Fitness giant F45 loses court battle
Fitness giant F45 has lost a four-year court battle in which it claimed a rival had copied its computer technology.
Fitness juggernaut F45 has lost a court battle to stop a rival gym from using its computer fitness technology.
The global fitness giant, which is among the country’s most visited gyms, had been locked in a four-year legal battle with rival gym, the Body Fit Training Company (BFT) claiming it had copied its computer workout system.
But the Australian-founded gym lost its battle this week after a Federal Court judge ruled the technology it uses to screen its workouts to users cannot be patented.

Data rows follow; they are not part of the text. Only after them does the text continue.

Q: What does LAK give for Fe1 Mn2 Pt3 (#47) (remark: not the ground state; doubtful: it includes the strain energy of another functional's geometry)?
A: The formation energy is -0.53 eV/atom.

Task: estimate the DFT-PBEsol result for C3 Si2 (#160) (+1% biaxial strain in the (0001) plane).
Answer: strain normal to the (0001) plane -0.221 %

Q: What does MACE-MPA-0 (machine-learned potential) give for Al1 In3 N4 (#215)?
A: The volume is 14.5 Å³/atom.

Q: What does HSEsol give for cubic lead titanium oxide (#221) (started as Pm-3m)?
A: The computed smallest direct gap is 2.660 eV.

Q: What does DFT-PBEsol give for BaAl2TiO6 (P4/mmm) (on the lattice of BaAl2HfO6)?
A: The computed band gap is 0.42 eV.

Q: What does DFT-HSE06 give for a sheet of CdNi2Br6?
A: The magnetic moment is 0.44 μB/atom.

Task: estimate the PBE+D3(BJ) result for Sb2Se2Te (R-3m).
Answer: lowest optical phonon at the zone centre (negative if imaginary) 58.14 cm⁻¹

Q: What does MACE-MPA-0 (machine-learned potential) give for Hf1 O6 Pb2 Zr1 (#225) (remark: without LO-TO splitting)?
A: The highest zone-center phonon is 800 cm-1.

Task: estimate the PET-MAD-S 1.6 (machine-learned potential) result for Pt3IrAl4 (R3) (+2% uniaxial strain along [0001]).
Answer: energy relative to the unstrained cell 3.691 meV/atom and uniaxial stress, positive in tension 3.977 GPa

Task: estimate the PW91 result for Br1 Cl2 Na3 (#187) (+3% biaxial strain in the (0001) plane).
Answer: energy relative to the unstrained cell 6.655 meV/atom and mean in-plane stress, positive in tension 1.407 GPa

Task: estimate the DFT-PBEsol result for N4 O4 Ta3 V1 (#8) (+3% uniaxial strain along [010]).
Answer: energy relative to the unstrained cell 9.324 meV/atom and uniaxial stress, positive in tension 8.086 GPa

Task: estimate the DFT-r2SCAN result for MoP (molybdenum phosphide) (#187) (+1.6% uniaxial strain along [0001]).
Answer: volume 14.6 Å³/atom
Experiment gives unstrained MoP (P-6m2) a volume of 14.35 Å³/atom (diffraction).

Q: What does MACE-MPA-0 (machine-learned potential) give for Cd1 Mg2 O4 Zn1 (#38)?
A: The formation energy is -2.02 eV/atom.

Q: What does PBE+D3(BJ) give for CsCl-type AuCd?
A: The volume is 18.5 Å³/atom.
When it is measured, the volume is 18.30 Å³/atom (diffraction).

Q: What does PBE0+D3(BJ) give for Ca1 Hf1 O6 Sc2 (#148) (at 3 GPa)?
A: The computed band gap is 6.95 eV.

Task: estimate the DFT (LDA) result for ZnS (zinc(II) sulfide) (#180).
Answer: bulk modulus 97 GPa
When ZnS (sphalerite, F-43m) is measured, the bulk modulus is 77.1 GPa (298 K, adiabatic, from single-crystal constants).

Task: estimate the PBE+U result for Ag2 F14 Mn1 V2 (#12).
Answer: volume 14.0 Å³/atom

Task: estimate the RPBE result for SiC (silicon carbide) (#187).
Answer: density of states within about 0.2 eV of the Fermi level 0.287 states/eV per atom and mean Fermi velocity 10.88 10⁵ m/s

Task: estimate the DFT-PBEsol result for O6 Ru1 Sr2 Ti1 (#87) (-1% biaxial strain in the (110) plane).
Answer: density of states within about 0.2 eV of the Fermi level 0.562 states/eV per atom

Task: estimate the PET-MAD-S 1.6 (machine-learned potential) result for CoP3 (cobalt triphosphide) (#204) (-0.75% biaxial strain in the (111) plane).
Answer: energy relative to the unstrained cell 1.539 meV/atom and mean in-plane stress, positive in tension -2.260 GPa

Q: What does DFT-PBEsol give for Hf1 N4 Zr3 (#166) (-1.5% uniaxial strain along [0001]) (remark: doubtful)?
A: The energy relative to the unstrained cell is 2.962 meV/atom.

Task: estimate the DFT-PBEsol result for Al3 Cd2 Ga1 S8 (#5) (+4.5% biaxial strain in the (010) plane, other dimensions held).
Answer: electron effective mass 0.23 m_e

Q: What does DFT-PBEsol give for Ba2CaWO6 (barium calcium tungstate) (#87) (+2.4% biaxial strain in the (110) plane)?
A: The computed smallest direct gap is 2.908 eV.
In experiments on unstrained Ba2CaWO6 (I4/m), the optical gap is 3.6 eV (at room temperature, from the onset of optical absorption).

Q: What does DFT-PBEsol give for NbWCo6 (P-6m2) (remark: doubtful)?
A: The magnetic moment is 0.05 μB/atom.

F45 had alleged BFT, four of its franchisees and BFT director Cameron Falloon had infringed its patents by copying its system that uses computers to beam fitness routines to its studios, which gym-goers then watch as they work out.

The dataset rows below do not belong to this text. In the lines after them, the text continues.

DFT results

orthorhombic BaBiO2Cl (Cmcm), +2% (001) biaxial strain by HSEsol -> calculated band gap 4.4 eV; vs measured: unstrained BaBiO2Cl (Cmcm): band gap 3.71 eV (powder, UV-vis diffuse reflectance)
Ag2PbSnS4 (C2/m) by revPBE (remark: doubtful: it includes the strain energy of another functional's geometry) -> energy of formation -0.2 eV/atom
tetragonal Cd2SSe (P-4m2) by rev-vdW-DF2 (remark: without LO-TO splitting) -> top optical phonon 241 cm-1
orthorhombic Ta10Ge5Si (Fmm2), +2.4% (001) biaxial strain by PBEsol -> density of states within about 0.4 eV of the Fermi level 0.390 states/eV per atom, energy relative to the unstrained cell 21.28 meV/atom, mean in-plane stress, positive in tension 8.542 GPa
zinc-blende SiGe (F-43m) by r2SCAN -> volume 21 Å³/atom
monoclinic ScAlN2 (C2/m) by PBEsol -> energy relative to the Cm order -17.76 meV/atom
baddeleyite-type TaNO by PBE -> shortest distance from O to its first shell of neighbours 2.022 Å, longest distance from O to its first shell of neighbours 2.175 Å
B2 indium monotelluride by PBEsol -> energy of formation -0.1 eV/atom; vs measured: InTe (I4/mcm): formation enthalpy -17.2 kcal/mol (298 K)
monoclinic TaIrO4 (P21/c), at p = 15 GPa by MACE-MPA-0 (machine-learned potential) -> volume 10 Å³/atom
Sb4AlGaN6 (Cm) by r2SCAN -> mean electron mass 1.06 m_e
rhombohedral Mo6Al7 (R-3m) by SevenNet-0 (machine-learned potential) -> energy of formation -0.2 eV/atom
rhombohedral YLuScAlO6 (R3) by r2SCAN -> mean electron mass 2.11 m_e
monoclinic CoNiO2 (P2/m) by AM05 -> net moment 0.0 μB/atom
Ba2ZrTiO6 (Amm2), -1% biaxial strain in the (100) plane by rigid-ion Morse (force field) (remark: doubtful; without LO-TO splitting) -> top optical phonon 938 cm-1
hexagonal Ni4OF6 (P63mc) by PBE+U -> largest spin moment on one atom 1.850 μB
Hf5NbC3N3 (P3m1) by MACE-MPA-0 (machine-learned potential) (remark: without LO-TO splitting) -> top optical phonon 524 cm-1
tetragonal CaMgSn2 (P4/mmm), constrained to the CaZnSn2 lattice by PBE -> mean distance to the nearest neighbour 3.255 Å, mean distance from the Mg site to its 12 nearest neighbours 3.263 Å
monoclinic Pt2Pd2GeSi3 (Pm), +1% (001) biaxial strain by PET-OMAD-S (machine-learned potential) -> energy relative to the unstrained cell 2.003 meV/atom, mean in-plane stress, positive in tension 2.078 GPa
rhombohedral SiSn (R3m) by HSE06 -> calculated smallest direct gap 1.056 eV
tetragonal SrPbTi2O6 (I-42m) by r2SCAN (remark: doubtful: it includes the strain energy of another functional's geometry) -> energy of formation -3.0 eV/atom
trigonal MnFe2Co (P3m1) by r2SCAN+rVV10 -> volume 10 Å³/atom
Sr2PbNbO6 (I4/m) by MACE-MPA-0 (machine-learned potential) -> lowest optical phonon at the zone centre (negative if imaginary) -121.8 cm⁻¹
tetragonal AgPb4O4Cl (P4/n), under biaxial strain of -2.25% in the (001) plane, other dimensions fixed by rev-vdW-DF2 -> mean distance to the nearest neighbour 2.287 Å, shortest distance from Pb to its first shell of neighbours 2.231 Å, longest distance from Pb to its first shell of neighbours 2.288 Å
tetragonal Ba2HfZrO6 (P4/mmm), at p = 4.5 GPa by GLLB-SC (remark: doubtful) -> hole mass (harmonic mean over directions) 1.453 m_e
trigonal lanthanum lutetium oxide (P3m1), -2.4% (0001) biaxial strain by PBE -> energy relative to the unstrained cell 14.90 meV/atom, mean in-plane stress, positive in tension -6.881 GPa
trigonal TiMo2NbCo8 (P3m1) by PBEsol -> volume 12 Å³/atom
monoclinic ZrO2 (P21/c) by PBE0@PBE -> calculated smallest direct gap 6.386 eV; vs measured: smallest direct gap 5.3 eV (monoclinic, electron energy loss spectroscopy)
orthorhombic In2Ga2P3Sb (Amm2), shear strain of +1.5% between the [001] and [010] directions by LDA -> energy relative to the unstrained cell 0.761 meV/atom, shear stress 0.673 GPa
ZrNbN2 (P-6m2) by r2SCAN -> volume 11 Å³/atom
tetragonal Sr2CaSn3O9 (P4/mmm), at p = 4.5 GPa by r2SCAN (remark: doubtful) -> hole mass (harmonic mean over directions) 1.048 m_e
cubic Laves phase ScAl2 by PBEsol (remark: without LO-TO splitting) -> top optical phonon 475 cm-1
orthorhombic Rb2NiTe2 (Immm), shear strain of +4.5% between the [100] and [010] directions by PET-MAD-S 1.6 (machine-learned potential) -> lowest optical phonon at the zone centre (negative if imaginary) 40.79 cm⁻¹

BFT denied the infringements and sought to revoke the patents, arguing they related to a method that required using “general computers to do ordinary functions”.

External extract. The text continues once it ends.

We ran PBE on MgZn2O3 (P-3m1) (under +3% of biaxial strain in the (0001) plane ({111} on the underlying cubic axes)) and found that its computed maximum gap around the Fermi energy is 1.778 eV and its computed energy gap between occupied and unoccupied states is 1.778 eV. Experimentally, MgZn2O3 (alloy, P63mc) has a band gap of 3.99 eV (film, optical transmission).

We ran PBEsol on AlTiN₂ (P3m1) and found that its formation energy is -1.4 eV per atom.

We ran HSE06 on a neutral Te-site vacancy (V_{Te}) in a sheet of MoTe₂ (36-atom cell) (remark: doubtful) and found that its ionization potential (IP) is 5.2 eV.

We ran PBE+D3 on MgCdO2 (P4/mmm) and found that its Debye temperature derived from elastic moduli is 491.1 K.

In his ruling, the judge found the F45 patents invalid and said they should be revoked.
“The scheme is not made patentable merely because it is implemented using generic computing technology,” Justice John Nicholas said in Tuesday’s judgment.
“It is the kind of scheme that has historically never been regarded as patentable subject matter.”
Given he found the patents invalid, it was not necessary to consider the issue of infringement, the judge added.
F45 – which is backed by Hollywood actor Mark Wahlberg and has over 1,750 studios in 45 countries – was ordered to pay BFT’s legal costs.
BFT joint CEOs Cameron Falloon and Richard Burnet said they were “thrilled” with the finding.
“We look forward to continuing to offer a different and better product, as Australia’s fastest growing fitness franchise,” the pair said in a statement.